= Task prompt =
Return the following from the records below: each line, word for word, starting with the line that contains "DFT-HSE06 | -0.69 |" and going on through the line that contains "At the r2SCAN level, a (110)-oriented Tl2CdGeS4", with nothing outside that range.

[Collected data entries]
Computed values

low-k organosilicate glass (SiCOH) with a 2:3 CH3:Si ratio (Si₂₇C₁₈O₄₅H₅₄ supercell), reaction Si-O + H2O → Si-OH + H-O of one molecule with one Si-O bond, r(Si–O) = 1.64 Å, θ(Si–O–Si) = 140°, one bond selected for low E_product, attacked Si CN = 3 (O) + 1 (C), leaving O CN = 2 (Si) by r2SCAN on r2SCAN+rVV10 geometries (remark: not checked against measurements; the glass is a bond-switching model) -> energy of the molecular precursor state relative to the gas-phase molecule plus the empty glass -0.24 eV
amorphous Si3N4, reaction Si-N + NH3 → Si-NH2 + H-N of one molecule with one Si-N bond, at one 1.74 Å bond picked as typical, with the attacked Si bonded to 4 N, and the leaving N to 3 Si at angles of 118° and 124° to the bond by r2SCAN+rVV10 (remark: not checked against measurements; a learned potential made the glass; other bonds change too) -> energy of the molecular precursor state relative to the gas-phase molecule plus the empty glass 1.63 eV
DFT results

| compound | symmetry | theory | formation energy [eV per atom] |
|---|---|---|---|
| La2SnO5 | Pnma | DFT-r2SCAN | -3.03 |
| KZnBe3F9 | P-6c2 | r²SCAN+rVV10 | -3.30 |
| Bi2O2(C4O4) | C2/m | DFT-r2SCAN | -0.88 |
| Fe4Ir | I4/m | DFT-r2SCAN | -0.13 |
| Y4AsTe3 | Cmmm | DFT-r2SCAN | -1.64 |
| Na2CdPb | F-43m | DFT-r2SCAN | -0.24 |
| Si(SeO4)2 | C2/c | r²SCAN+rVV10 | -1.08 |
| Cu2MgIn2S5 | Cm | r²SCAN+rVV10 | -0.82 |
| antiperovskite Mg3SbN | - | DFT-HSE06 | -0.69 |
| Ba2Sn3O8 | C2/m | r²SCAN+rVV10 | -2.35 |
| BaCu3Ga2 | Cmcm | DFT-r2SCAN | -0.25 |
| CuNbO3 | C2/m | r²SCAN+U | -2.25 |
According to r²SCAN+rVV10, a (010)-oriented K2SnTe2 surface in #36 has an ionization potential of 3.96 eV.
At the r²SCAN+U level, a (112)-oriented triclinic perovskite BiNiO3 surface shows an ionization potential of 6.25 eV.
According to r²SCAN+rVV10, a (0001)-oriented SrBi2O6 surface in #162 has an ionization potential of 5.61 eV.
According to r²SCAN+rVV10, the (130) surface of BaYCuTe3 in Cmcm has an ionization potential of 4.25 eV.
At the r2SCAN level, a (01-12)-oriented CdSnF6 surface in #148 shows an ionization potential of 10.14 eV.
According to r2SCAN, a (010)-oriented YIn3N4 surface in #8 has an ionization potential of 4.62 eV.
According to r2SCAN, a (11-20)-oriented MgCdTe2 surface in #160 has an ionization potential of 5.79 eV.
According to r2SCAN, a (001)-oriented BiAuO2 surface in #11 has an ionization potential of 4.94 eV.
At the r2SCAN level, a (110)-oriented Tl2CdSnTe4 surface in #121 shows an ionization potential of 4.65 eV.
At the r²SCAN+rVV10 level, a (100)-oriented SrBi2O4 surface in #12 shows an ionization potential of 4.81 eV.
At the r²SCAN+rVV10 level, a (101)-oriented Ag2Ga2Te3S surface in #5 shows an ionization potential of 5.34 eV.
At the r2SCAN level, the (101) surface of Ba3Y2O6 in I4/mmm shows an ionization potential of 4.15 eV.
At the r²SCAN+rVV10 level, a (001)-oriented K2Pd3S4 surface in #70 shows an ionization potential of 4.01 eV.
At the r2SCAN level, a (110)-oriented Tl2CdGeS4 surface in #121 shows an ionization potential of 4.98 eV.
At the r²SCAN+rVV10 level, a (111)-oriented fluorite-type SrCl2 surface in #225 shows an ionization potential of 7.58 eV.
At the r²SCAN+rVV10 level, a (110)-oriented chalcopyrite CuInTe2 surface shows an ionization potential of 4.83 eV.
Computed values

| crystal | symmetry | case | functional | remark | result | experimental value |
|---|---|---|---|---|---|---|
| rhombohedral ordered In₀.₅Al₀.₅P₀.₅Sb₀.₅ | R3m | Se atom occupying a Sb lattice site (SeSb), 1 in 7 | PBE | doubtful | electronic DOS in a window of about ±0.4 eV centered on the Fermi energy 0.155 states/eV per atom | - |
| NbMnP | Pnma | - | LDA | - | electronic DOS in a window of about ±0.4 eV centered on the Fermi energy 0.883 states/eV per atom; spin polarization P close to the Fermi level -29.99 %; largest on-site spin moment 0.777 μB | ordered moment = 1.2 μB (orthorhombic Pnma, for Mn, earlier magnetic structure determination) |
| TaSTe | I-4m2 | neutral Ta interstitial, 24-atom cell | LAK | - | electronic DOS in a window of about ±0.4 eV centered on the Fermi energy 0.358 states/eV per atom | - |
| Ti4O5 | I4/m | N substituting for O (5-fold site), 1 in 20 | GFN1-xTB (tight binding) | - | electronic DOS in a window of about ±0.4 eV centered on the Fermi energy 1.781 states/eV per atom | - |
| AgPd2AuSn2 | P-3m1 | Hg substituting for Au, 1 in 6 | TPSS | - | electronic DOS in a window of about ±0.4 eV centered on the Fermi energy 0.309 states/eV per atom | - |
| tetragonal ordered Hf₀.₅Ti₀.₅N | P4/mmm | neutral N vacancy defect (VN) (next to 2 Hf and 4 Ti), 32-atom cell | BLYP | - | electronic DOS in a window of about ±0.4 eV centered on the Fermi energy 0.405 states/eV per atom | - |
| rhombohedral SrCaIr₃O₈ | R3m | F atom occupying an O lattice site (FO) (site 3 of 4), 1 in 16 | r2SCAN | - | electronic DOS in a window of about ±0.4 eV centered on the Fermi energy 0.417 states/eV per atom | - |
| TaV2 | I41/amd | under -1.5% of biaxial strain in the (001) plane | revPBE | doubtful: the average over energy may be far from the value at the Fermi level itself, and can even change the other way | electronic DOS in a window of about ±0.4 eV centered on the Fermi energy 0.983 states/eV per atom | - |
| hexagonal TaWMo₂S₈ | P6̄m2 | neutral S vacancy defect (VS) (site 2 of 4), 36-atom cell | PBE+D3(BJ) | - | electronic DOS in a window of about ±0.4 eV centered on the Fermi energy 0.226 states/eV per atom | - |
| orthorhombic ordered Al₀.₅In₁.₅SbBi | Fmm2 | - | PBE+D3 | - | electronic DOS in a window of about ±0.4 eV centered on the Fermi energy 0.327 states/eV per atom | - |
| Ir3Al4 | C2/m | - | LDA | - | electronic DOS in a window of about ±0.4 eV centered on the Fermi energy 0.481 states/eV per atom | - |
| orthorhombic TaTi₃Si₄ | Pmmm | Sb atom occupying a Si lattice site (SbSi) (site 2 of 2), 1 in 16 | r2SCAN | - | electronic DOS in a window of about ±0.4 eV centered on the Fermi energy 0.536 states/eV per atom | - |
| monoclinic ordered Si₂.₅Ge₀.₅C₂ | Cm | - | PBEsol | - | electronic DOS in a window of about ±0.4 eV centered on the Fermi energy 0.103 states/eV per atom | - |
| 3R-calcium disilicide | R3̄m | under -1.2% of biaxial strain in the (0001) plane | LDA (VWN) | doubtful | electronic DOS in a window of about ±0.4 eV centered on the Fermi energy 0.230 states/eV per atom | - |
| tetragonal LaGa₆ | P4/nbm | - | LDA | doubtful | electronic DOS in a window of about ±0.4 eV centered on the Fermi energy 0.147 states/eV per atom | - |
| NbVB4 | Immm | - | r2SCAN | - | electronic DOS in a window of about ±0.4 eV centered on the Fermi energy 0.361 states/eV per atom | - |
| SrAlSn | P63/mmc | - | r2SCAN | - | electronic DOS in a window of about ±0.4 eV centered on the Fermi energy 0.209 states/eV per atom | - |
| hexagonal MoSiC₂ | P6₃mc | - | PBEsol | - | electronic DOS in a window of about ±0.4 eV centered on the Fermi energy 0.452 states/eV per atom | - |
| tetragonal ordered Co₂Hf₀.₅Zr₀.₅Si₂ | P4/mmm | Al atom occupying a Co lattice site (AlCo), 12.5% Al | PBE | - | electronic DOS in a window of about ±0.4 eV centered on the Fermi energy 0.551 states/eV per atom | - |
| NiAs-type NiTe | P63/mmc | under +0.5% of biaxial strain in the (0001) plane | PBE | - | electronic DOS in a window of about ±0.4 eV centered on the Fermi energy 0.648 states/eV per atom | - |
| cubic Nb₃As | Pm3̄n | Ge atom occupying an As lattice site (GeAs), 12.5% Ge | r2SCAN | - | electronic DOS in a window of about ±0.4 eV centered on the Fermi energy 0.727 states/eV per atom | - |
| pyrite-type iridium oxide | - | P atom occupying an O lattice site (PO), 6.25% P | PBEsol | - | electronic DOS in a window of about ±0.4 eV centered on the Fermi energy 0.584 states/eV per atom | - |
| monoclinic PtPdSe₄ | P2/m | - | rVV10 | - | electronic DOS in a window of about ±0.4 eV centered on the Fermi energy 0.367 states/eV per atom | - |
| TaWMo | I4mm | Nb substituting for Ta, 1 in 9 | PBEsol | - | electronic DOS in a window of about ±0.4 eV centered on the Fermi energy 0.457 states/eV per atom | - |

When hexagonal Ho3Hf2B10 (space group P6/mmm) is calculated with DFT (PBE), the cell volume per atom is 11.1 Å³/atom. We ran DFT (PBE) on tetragonal sodium cuprate(III) (space group P4/mmm) and found that its net magnetic moment μ is 0.18 Bohr magnetons per atom. When orthorhombic Al(SO4)F (space group Pna21) is calculated with HSE06 hybrid DFT, the high-frequency dielectric constant is 2.27, the lowest zone-centre optical mode frequency is 65 cm^-1 and the highest optical phonon frequency for q → 0 including the nonanalytic term is 1360 cm^-1. When monoclinic RbMnS2 (space group C2/c) is calculated with r2SCAN meta-GGA, the computed minimum vertical gap between the valence and conduction bands is 0.73 eV. When tetragonal CuFe2AuTe4 (space group I-42m) is calculated with r2SCAN meta-GGA, the cell volume per atom is 26.8 Å³/atom. When tetragonal elemental tin (space group P43212) is calculated with DFT (PBE), the cell volume per atom is 31.5 Å³/atom. In experiments on Sn (I41/amd), the volume is 27.06 Å³/atom (298 K, diffraction). We ran HSE06 hybrid DFT on tetragonal potassium trifluorochromate(II) (space group I4/mcm) and found that its computed band gap is 3.46 eV. When orthorhombic hafnium(II) hydride (space group Pnma) is calculated with r2SCAN meta-GGA, the net magnetic moment μ is 0.00 Bohr magnetons per atom. When rhombohedral disodium hexachloropalladate (space group R-3) is calculated with r2SCAN meta-GGA, the computed band gap is 1.88 eV. We ran r2SCAN meta-GGA on Sc4Rh7Si6 (space group Im-3m) and found that its ρ is 6.93 g/cm^3, its decomposition energy (negative if stable) is -9 meV per atom, its cohesive energy is 5.95 eV atom⁻¹ and its DOS(EF) is 0.47 per eV per atom. When orthorhombic RbLiLu2O4 (space group Amm2) is calculated with r²SCANh, the formation energy per atom is -3.02 eV atom⁻¹. When cubic ScBe4Al (space group F-43m) is calculated with r2SCAN meta-GGA, the formation energy per atom is -0.03 eV atom⁻¹. We ran r²SCAN+rVV10 on rhombohedral K3GaF4 (space group R3m) and found that its formation energy per atom is -2.69 eV atom⁻¹. We ran r2SCAN meta-GGA on cubic TiMo (space group Fd-3m) and found that its maximum local moment m_max is 0.80 μ_B, its Js is 0.37 T, its abs(P(EF)) is 27 % and its lowest energy among non-FM spin configurations, referenced to FM is 11.6 meV per magnetic atom. When HgTcO4 (space group R-3) is calculated with r2SCAN meta-GGA, the net magnetic moment μ is 0.00 Bohr magnetons per atom. When tetragonal RbK4NaO3 (space group P4/nmm) is calculated with PET-MAD, harmonic (on a structure that the potential relaxed and DFT didn't), the lowest Γ-point optical phonon frequency from a machine-learned potential (negative if imaginary) is 22 cm^-1, the highest zone-centre mode wavenumber from an ML force field neglecting LO/TO splitting is 355 cm^-1, the MLIP-predicted frequency of the softest cell-doubling mode (negative for an unstable mode) is -18 cm^-1, the largest imaginary phonon frequency from a machine-learning potential (given as negative, 0 if none) is -18 cm^-1 and the upper limit of the phonon spectrum predicted by an ML potential is 361 cm^-1. We ran r2SCAN meta-GGA on Mn4CSe2 (space group I4122) and found that its cell volume per atom is 18.3 Å³/atom. We ran DFT (PBEsol) on Sc2TcRu (space group Fm-3m) and found that its computed band gap is 0.00 eV. We ran DFT (PBE) on monoclinic NaGd3N2F4 (space group C2/m) and found that its maximum local moment m_max is 6.80 μ_B, its Js is 0.00 T and its lowest energy among non-FM spin configurations, referenced to FM is -4.8 meV per magnetic atom. When orthorhombic La2SnO2S3 (space group Pnma) is calculated with r2SCAN meta-GGA, the formation energy per atom is -2.37 eV atom⁻¹. We ran r²SCAN+U on tetragonal AlV2O4 (space group I41/amd) and found that its computed band gap is 0.00 eV. We ran DFT (PBE) on Ta4Cu3Al3Si2 (space group Amm2) and found that its formation energy per atom is -0.34 eV atom⁻¹. We ran r2SCAN meta-GGA on tetragonal FeRhIr (space group I4mm) and found that its net magnetic moment μ is 0.00 Bohr magnetons per atom. We ran r2SCAN meta-GGA on cubic Sr3EuO4 (space group Pm-3m) and found that its net magnetic moment μ is 0.88 Bohr magnetons per atom. We ran r2SCAN meta-GGA on NaBO2 (space group Pnma) and found that its cell volume per atom is 11.3 Å³/atom. In experiments on NaBO2 (R-3c), the volume is 11.08 Å³/atom (diffraction). We ran r²SCAN+U on tetragonal scheelite BiVO4 (space group I41/a) and found that its net magnetic moment μ is 0.00 Bohr magnetons per atom. When tetragonal MnScF6 (space group P4/m) is calculated with r²SCAN+U, the ρ is 3.02 g/cm^3 and the decomposition energy (negative if stable) is 42 meV per atom. We ran r2SCAN meta-GGA on tetragonal LiMn8Ge3 (space group I-4m2) and found that its ρ is 6.64 g/cm^3, its cohesive energy is 3.41 eV atom⁻¹ and its DOS(EF) is 0.44 per eV per atom. When orthorhombic Na2AuSb (space group Cmcm) is calculated with r2SCAN meta-GGA, the ρ is 5.90 g/cm^3, the decomposition energy (negative if stable) is -51 meV per atom and the cohesive energy is 2.58 eV atom⁻¹. When rhombohedral potassium antimony hexafluoride (space group R-3) is calculated with PBE0, the computed minimum vertical gap between the valence and conduction bands is 8.42 eV and the ρ is 3.49 g/cm^3. Experimentally, KSbF6 (cubic, Ia-3) has a density of 3.457 g/cm³. We ran r2SCAN meta-GGA on tetragonal Mg4ZnO5 (space group I4/m) (nonmagnetic calculation) and found that its formation energy per atom is -2.69 eV atom⁻¹. When BaFe2O4 (space group Ama2) is calculated with PBE+U, the ρ is 4.46 g/cm^3. Experimentally, BaFe2O4 (hexagonal, P63/mmc) has a density of 4.78 g/cm³ (298 K, X-ray).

= Written solution =
| antiperovskite Mg3SbN | - | DFT-HSE06 | -0.69 |
| Ba2Sn3O8 | C2/m | r²SCAN+rVV10 | -2.35 |
| BaCu3Ga2 | Cmcm | DFT-r2SCAN | -0.25 |
| CuNbO3 | C2/m | r²SCAN+U | -2.25 |
According to r²SCAN+rVV10, a (010)-oriented K2SnTe2 surface in #36 has an ionization potential of 3.96 eV.
At the r²SCAN+U level, a (112)-oriented triclinic perovskite BiNiO3 surface shows an ionization potential of 6.25 eV.
According to r²SCAN+rVV10, a (0001)-oriented SrBi2O6 surface in #162 has an ionization potential of 5.61 eV.
According to r²SCAN+rVV10, the (130) surface of BaYCuTe3 in Cmcm has an ionization potential of 4.25 eV.
At the r2SCAN level, a (01-12)-oriented CdSnF6 surface in #148 shows an ionization potential of 10.14 eV.
According to r2SCAN, a (010)-oriented YIn3N4 surface in #8 has an ionization potential of 4.62 eV.
According to r2SCAN, a (11-20)-oriented MgCdTe2 surface in #160 has an ionization potential of 5.79 eV.
According to r2SCAN, a (001)-oriented BiAuO2 surface in #11 has an ionization potential of 4.94 eV.
At the r2SCAN level, a (110)-oriented Tl2CdSnTe4 surface in #121 shows an ionization potential of 4.65 eV.
At the r²SCAN+rVV10 level, a (100)-oriented SrBi2O4 surface in #12 shows an ionization potential of 4.81 eV.
At the r²SCAN+rVV10 level, a (101)-oriented Ag2Ga2Te3S surface in #5 shows an ionization potential of 5.34 eV.
At the r2SCAN level, the (101) surface of Ba3Y2O6 in I4/mmm shows an ionization potential of 4.15 eV.
At the r²SCAN+rVV10 level, a (001)-oriented K2Pd3S4 surface in #70 shows an ionization potential of 4.01 eV.
At the r2SCAN level, a (110)-oriented Tl2CdGeS4 surface in #121 shows an ionization potential of 4.98 eV.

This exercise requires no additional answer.